> [Exercise]: According to the email exchange about a stalling master/slave code, which version of LAM is present on the cluster with 8 nodes?
── Excerpt
Sorry for the long delay -- I switched mail clients and just found a
bunch of mail that my new client hid from me. :-(

So when you run the master on a different node from any of the
slaves, you still have this problem?

I could understand if the master was on a node that was overloaded
(e.g., 1 master + 2 slaves on a dual processor machine), but if the
master is on a node by itself, this behavior would surprise me.

Are you using any kind of scheduler? Do you know that the master is
running on an otherwise-idle node?

On Dec 7, 2005, at 9:55 AM, Douglas Vechinski wrote:

>
> I'm having a problem with some apparent stalling on one platform
> and not
> another. First let me give some background on the code. I have a
> code
> that uses a master/slave design. Basically one master and several
> slaves. The slaves work independently of one another. There is no
> communication between the slaves. Slave just communicate with master,
> stating that they are ready for something to work on. They send a
> message to the master (who is waiting in a MPI_WAITANY). When the
> master receives a message, it determines what slave is requesting work
> and sends them the index of the next item to be worked on and goes
> back
> to the MPI_WAITANY statement.
>
> I developed and tested this application using several Linux
> machines on
> our local office LAN. Different flavors/versions of Linux were
> used but
> all had LAM 7.1.1 on them. The code seems to be working fine here.
>
> However, the system where this code will be exercised a lot is a
> Beowulf
> cluster with 8 nodes and 2 processors per node. I would say this
> cluster is not really a Beowulf cluster anymore since the bproc is not
> running or installed. It really represents 8 separate "PC's"
> mounted on
> a rack connected by ethernet with a single keyboard and monitor. LAM
> 7.0.4 is present on this machine. A common filesystem is mounted
> across
> the nodes. I now observe the following behavior for my parallel code.
────
── Dataset records
Values estimated by a neural network (not first-principles results):

According to ML-r2SCAN, Co2 Fe12 La3 Ni4 Y3 (space group Amm2, No. 38) has a K0 of 99 GPa.
At the ML-r2SCAN level, a crystalline AgHf gate on amorphous Al2O3, with 7 interfacial O atoms per nm² (remark: a learned potential made the glass; this method failed a lab check) shows a metal gate effective work function of 3.82 eV.
At the ML-r2SCAN and r2SCAN+rVV10 level, Be1 Mg1 S1 Se1 (space group R3m, No. 160) shows a static k value of 7.1.
According to ML-r2SCAN, amorphous BaO/La2O3-doped Al2O3 (13.1 mol% BaO and 8.4 mol% La2O3) (remark: a learned potential made the glass) has a static k value of 10.3.
At the ML-r2SCAN level, amorphous Hf39Mg32Al29 oxynitride with 37% N (remark: a learned potential made the glass) shows a static k value of 15.3.
At the ML-r2SCAN level, Os3Be on amorphous ZrO2 (remark: a learned potential made the glass; this method failed a lab check) shows a metal gate effective work function of 4.33 eV.
At the ML-HSE06 + spin-orbit coupling level, In0.5625Ga0.4375As/AlAs on InP(001) (remark: this method failed a lab check) shows a valence band step from the second layer to the first layer of 0.41 eV.
At the ML-r2SCAN+rVV10 level, Ge5 In5 P16 Se4 (space group P2_1/c, No. 14) shows a K0 of 41.7 GPa.
According to ML-r2SCAN+rVV10 with HSE06 band edges, W(110) on a BiOCl(001) substrate has an electron Schottky barrier of -0.11 eV.
According to ML-r2SCAN, the (10-10) Pt1 Ti3 surface (space group P6_3/mmc, No. 194) has a work function of 3.95 eV.
According to ML-r2SCAN+rVV10, CdSb6S8I4 (space group P-1) has a mh of 1.48 m0.
At the ML-HSE06 level, Ac1 La2 Te6 Tl3 (space group C2/m, No. 12) shows an electronic dielectric constant of 7.98.
According to ML-HSE06, Ir1 O7 P3 (space group P2_1/c, No. 14) has an estimated band gap of 3.99 eV.
At the ML-r2SCAN+rVV10 level, Cu3Au(111) on a BaO-ended BaZrO3(001) substrate (remark: this method failed a lab check) shows a separation work of 0.81 J/m^2.
At the ML-HSE06 level, C28H20Br6CoN4 (space group P-1, No. 2) shows an estimated band gap of 2.98 eV.
According to an ML model of a dielectric-dependent hybrid + spin-orbit coupling, the β-Al0.75Ga1.25O3/β-AlIn0.5Ga0.5O3 heterojunction, strained to β-Ga2O3 (−201) (remark: this method failed a lab check) has a valence band step from the second layer to the first layer of -0.35 eV.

Predictions of a model fitted to DFT for real and hypothetical materials (not simulated directly).

[ML-r2SCAN+rVV10] cubic Gd4MnRh3 (I-43m): cohesion energy = 5.35 eV/atom
[ML-r²SCAN] rhombohedral C13H13OP (R3), calculated at 300 K: phonon thermal conductivity for a grain size of 100 nm = 1.27 W/m·K
[ML-r²SCAN] tetragonal LiCo3SiO4 (P4_2/n): electron polaron effective mass = 1.41 m0
[ML-r²SCAN] tetragonal HfMnAl5 (P4/mmm): imaginary part of the interband dielectric function at 0.75 eV = 46.2
[ML-r²SCAN] orthorhombic V3MgZn4 (Cmmm): stiffness coefficient c66 = 63.2 GPa
[ML-r2SCAN+rVV10] SrCa2Bi2 (P-3m1), at 300 K: median mean free path (MFP) of heat-conducting phonons = 39 nm
[ML-r²SCAN] triclinic Ti6Te3As2Ir4 (P-1): Poisson's ratio = 0.297
[ML-r2SCAN shifted to the HSE06 gap] rhombohedral Sr7Ir(BO3)6 (R-3): refractive index for 589 nm light polarised parallel to the c-axis = 1.80
[ML-r2SCAN + spin-orbit coupling] Rb6HgSe4 (P63mc): spin splitting of the conduction band = 0.0 meV
[ML-r2SCAN with HSE06 band edges] TiIr on a Si(100) substrate, with segregated S (remark: this method failed a lab check): p-type SBH = 0.75 eV
[ML-r²SCAN] RhCuBi (F-43m): cohesion energy = 3.86 eV/atom
[ML-r²SCAN] orthorhombic VW2Al (Ama2): mass density = 12.6 g/cm^3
formula, space group, case, method, remark, result
rhombohedral ScAsO3, #160, -, ML-HSE06 hybrid DFT, -, high-frequency dielectric constant ε∞ 3.47
monolayer SnO on HfTe2, -, -, ML-r2SCAN+rVV10 with HSE06 band edges, this method failed a lab check, Schottky barrier to the conduction band 2.63 eV
"amorphous Si–Ca–Y–O–N (28.1 at.% Si, 6.6 at.% Ca, 6.6 at.% Y, 30.5 at.% O and 28.2 at.% N)", -, -, ML-r2SCAN+rVV10, a learned potential made the glass, Young's modulus (Y) 127 GPa
Sc6InGa5, Cmmm, -, ML-r2SCAN meta-GGA, -, estimated E_gap 0.00 eV
MgCdSe2, I-42d, "(110) surface, from the bulk band edges", ML-r2SCAN+rVV10, -, ionization energy 6.33 eV
tetragonal Pr2GeN, #127, -, ML-r2SCAN+rVV10, -, bulk modulus B 90 GPa
Rh(111) coating on MgTiO3(10−14) (ilmenite type), -, -, ML-r2SCAN+rVV10, this method failed a lab check, interfacial work of separation 1.26 J/m²
H solute in Ru at 600 K, -, -, ML-r2SCAN meta-GGA, -, grain boundary segregation free energy -0.50 eV
tetragonal LaFe2Pt4, #139, -, ML-r2SCAN meta-GGA, -, shear modulus of elasticity 47.3 GPa
orthorhombic TiSnO4, #65, point defect Cr_Ti, "an ML model of the study of a defect (r2SCAN, against HSE06's band edges)", further charges may be stable, "defect formation energy E_f (EF at midgap, most favorable chemical potentials) 0.39 eV"
amorphous GeSbTeS (atomic ratio Ge:Sb:Te:S = 13:12:4:71), -, -, ML-r2SCAN with HSE06's shift, a learned potential made the glass; this method failed a lab check, estimated band gap energy by the Tauc method 1.92 eV
trigonal Ta3NbNi4Sb4S24, #149, -, ML-r2SCAN+rVV10, -, bulk modulus B 31.9 GPa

ML-HSE06 with spin-orbit coupling predicts that monoclinic CsAlSeS (Cc) has an estimated energy gap of 4.09 eV.

ML-HSE predicts that trigonal Pr2MgNiO6 (P31c) (remark: 4f levels left out) has an estimated energy gap of 2.97 eV.

ML-HSE gives hexagonal Mg3B6C8 (P63) an estimated energy gap of 1.62 eV.

ML-HSE predicts that rhombohedral KAc(NH2)4 (R-3c) has an estimated energy gap of 3.74 eV.

ML-HSE predicts that triclinic SrDyCuSe3 (P-1) (remark: 4f levels left out) has an estimated energy gap of 1.80 eV.

ML-HSE gives rhombohedral Cs2O (R-3m) an estimated energy gap of 2.16 eV.

ML-HSE predicts that rhombohedral Sn3Ir2Te3 (R-3) has an estimated energy gap of 1.06 eV.

ML-HSE predicts that monoclinic C6H12SnCoO12 (C2/c) has an estimated energy gap of 4.32 eV.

# Values estimated by a neural network (not calculations)

Formula  Space group  Case  Theory  Remark  Result
GaP0.1875As0.8125/GaAs heterostructure on a (110) GaAs substrate  -  -  ML-HSE06 + spin-orbit coupling  this method failed a lab check  CBM of GaAs relative to GaAs0.8125P0.1875 -0.06 eV
amorphous NbTiWZrOx (Nb:Ti:W:Zr = 48:22:19:11)  -  -  ML-r²SCAN+rVV10  a learned potential made the glass  modulus of elasticity 67 GPa
cubic Mo3Ge (100) on L12 NbRh3 (100), coincidence cell 4  -  -  ML-r²SCAN+rVV10  this method failed a lab check  ideal work of separation (W_sep) 4.99 J/m2
Ag2 Cd1 Ge1 S3 Se1 (010) surface  #31  -  ML-r²SCAN  -  ionisation energy 5.56 eV
In2 Rb1 Te4 Tl1 (101) surface  #140  from the bulk band edges  ML-HSE06  -  ionisation energy 5.09 eV
Al6 Er1 Ho3 Mn6 Zn6  #129  -  ML-r²SCAN, quasi-harmonic to first order  -  r²SCAN orientation-averaged coefficient of linear thermal expansion at room temperature 14.1 10⁻⁶/K
amorphous Si57La18Y13Al12 oxide  -  -  ML-r²SCAN+rVV10  a learned potential made the glass  density 3.66 g/cc
Zn (20-23) surface  #194  -  ML-r²SCAN  -  electron work function 4.21 eV
amorphous Co57Al23Y20 oxide  -  -  ML-r²SCAN+rVV10  a learned potential made the glass  ΔE_form -2.58 eV atom⁻¹
Hf1 Na4 O16 Te4  #88  -  ML-r²SCAN  -  effective mass of electrons 0.50 m_0
Co1 Fe3 Sm1  #121  -  ML-r²SCAN  -  ρ(300 K) 33.6 μΩ-cm
β-Ga1.75In0.25O3/β-AlGaO3 heterostructure on a (−201) β-Al0.5Ga1.5O3 substrate  -  -  an ML model of a dielectric-dependent hybrid + spin-orbit coupling  this method failed a lab check  VBM of β-In0.25Ga1.75O3 relative to β-AlGaO3 0.37 eV
orthorhombic VB (010) on antifluorite K2Te (110), coincidence cell 3  -  -  ML-r²SCAN+rVV10  this method failed a lab check  ideal work of separation (W_sep) 0.99 J/m2
F7 H12 P1 Sn4  #4  -  ML-r²SCAN+rVV10  -  incompressibility 12.3 GPa
amorphous Th0.8Be0.2O1.8 on 4H-SiC  -  -  ML-r²SCAN with hybrid band edges  a learned potential made the glass; this method failed a lab check  CBM of Th0.8Be0.2O1.8 relative to 4H-SiC 0.88 eV
cubic PdCu3 (110)/cubic ZnS (110)  -  -  ML-r²SCAN+rVV10 with HSE06 band edges  this method failed a lab check  n-type SBH 1.59 eV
Ga2P3O9F3 (space group P63/m) was studied in ML-r2SCAN, where its DOS effective mass m*_DOS (holes) equals 17.5 m₀.
Within ML-r2SCAN, FrNaNbF6 (space group P-31c) is found to have a DOS effective mass m*_DOS (holes) of 21.9 m₀.
Rb8Hg11P6S30 (space group P-3m1) was studied in ML-r2SCAN, where its DOS effective mass m*_DOS (holes) equals 4.3 m₀.
Within ML-r2SCAN, NaLiHfS3 (space group P21/m) is found to have a DOS effective mass m*_DOS (holes) of 2.46 m₀.
Within ML-r2SCAN, CoSbO3 (space group R3m) is found to have a DOS effective mass m*_DOS (holes) of 9.5 m₀.
Within ML-r2SCAN, ZnGaGeN3 (space group Cc) is found to have a DOS effective mass m*_DOS (holes) of 1.92 m₀.
Within ML-r2SCAN, Na3TeHSe3 (space group Cmc21) is found to have a DOS effective mass m*_DOS (holes) of 3.31 m₀.
Cs7Li10Tc7I43Br2 (space group P21) was studied in ML-r²SCAN+rVV10, where its DOS effective mass m*_DOS (holes) equals 2.97 m₀.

ML-PBE0 gives lanthanum-site europium (Eu_La) in La2 O3 (space group #164) (remark: further charges may be stable) an ε(0/−) − Ev of 3.54 eV. ML-r²SCAN with HSE06's shift gives amorphous In31B29Ta20Si20 oxide (remark: a learned potential made the glass; this method failed a lab check) an estimated Tauc gap of 4.65 eV. ML-r²SCAN with HSE06 band edges predicts that P vacancy in CaAgP (space group P63/mmc) (in the growth that favours it most) (remark: further charges may be stable) has a ΔHf (EF = E_VBM + Eg/2) of 1.91 eV. ML-r²SCAN with HSE06 band edges predicts that yttrium on the gallium site (Y_Ga) in Ga1 Mo1 O6 Y1 (space group #7) (remark: further charges may be stable) has an ε(0/−) − Ev of 3.52 eV. ML-RPBE gives the (111) Fe5 Ge2 surface (space group #12) a RPBE adsorption energy of N of -0.17 eV. ML-r²SCAN+U gives Gd2 Ni2 O5 (space group #123) an electron band mass of 0.75 m_e. ML-DFT-r2SCAN gives the (111) Ag1 Pt5 Si1 surface (space group #123) a γ_surf of 1.62 J m⁻². ML-r²SCAN+rVV10 with HSE06 band edges gives lanthanum fluorosulfide (001) (P4/nmm) on zinc oxide (10-10) (P6_3mc) a barrier height for holes going from LaSF to ZnO of 0.40 eV. ML-r²SCAN+D4 gives Al1 B1 N2 (space group #122) an elastic shear modulus of 204 GPa. ML-r²SCAN+rVV10 with HSE06 band edges predicts that Cu3Au(111) in contact with fluorite-structured barium fluoride (111) has a Schottky barrier height for electrons of 3.69 eV. ML-r²SCAN+rVV10 with HSE06 band edges predicts that LaOS(110) (Cmce) on zinc silicon nitride (100) (Pna2_1) has a barrier height for holes going from LaOS to ZnSiN2 of 2.02 eV. ML-r²SCAN+rVV10 predicts that magnesium oxide (100) (Fm-3m) on top of scandium(III) selenide (001) (Fddd) (remark: this method failed a lab check) has a work of separation (WoS) of 0.58 J m⁻². ML-DFT-r2SCAN predicts that Cl2 Cs1 H4 N1 (space group #141) has an effective hole mass of 4.3 m_e. ML-r²SCAN+rVV10 predicts that the Ta3IrSe8 bilayer (remark: this method failed a lab check) has a reversible work of separation per unit interface area of 0.342 J m⁻². ML-r²SCAN+rVV10, quasi-harmonic to first order gives Mg1 Mn1 Te2 (space group #160) a mean linear thermal expansion coefficient at 300 K from r2SCAN of 4.3 ppm/K. ML-DFT-r2SCAN predicts that BaPd3Zn2 (space group Pm) has a formation energy of -0.58 eV/atom. ML-r²SCAN+rVV10 with HSE06 band edges gives tin telluride (100) (Fm-3m) on CaZnF4(101) (I4_1/a) a barrier height for holes going from SnTe to CaZnF4 of 5.65 eV. ML-DFT-r2SCAN gives the (101) Mg1 P2 Sn1 surface (space group #122) a γ_surf of 0.88 J m⁻². ML-DFT-r2SCAN gives Ge-Sn glass (22 at.% Sn, balance Ge) (remark: a learned potential made the glass) an ε(0) of 26.6. ML-DFT-r2SCAN predicts that TiAgZn6 (space group P4/mmm) has a Drude plasma frequency of 4.50 eV. ML-r²SCANh gives Zn2SnSiP4 (space group I-4) a static relative permittivity of 11.4. ML-r²SCAN with hybrid band edges predicts that AlGaAs2 with a Zr0.9La0.1O1.19N0.51 overlayer (remark: a learned potential made the glass; this method failed a lab check) has a conduction band offset (Zr0.9La0.1O1.19N0.51 minus AlGaAs2) of 0.37 eV. ML-DFT-r2SCAN gives the (110) O2 Re1 surface (space group #136) a γ_surf of 1.62 J m⁻². ML-DFT-r2SCAN gives largely disordered TaY on amorphous HfO2 with 7 O/nm² between them (remark: a learned potential made the glass; this method failed a lab check) a gate electrode EWF of 3.34 eV.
────
> [Answer box]: LAM 7.0.4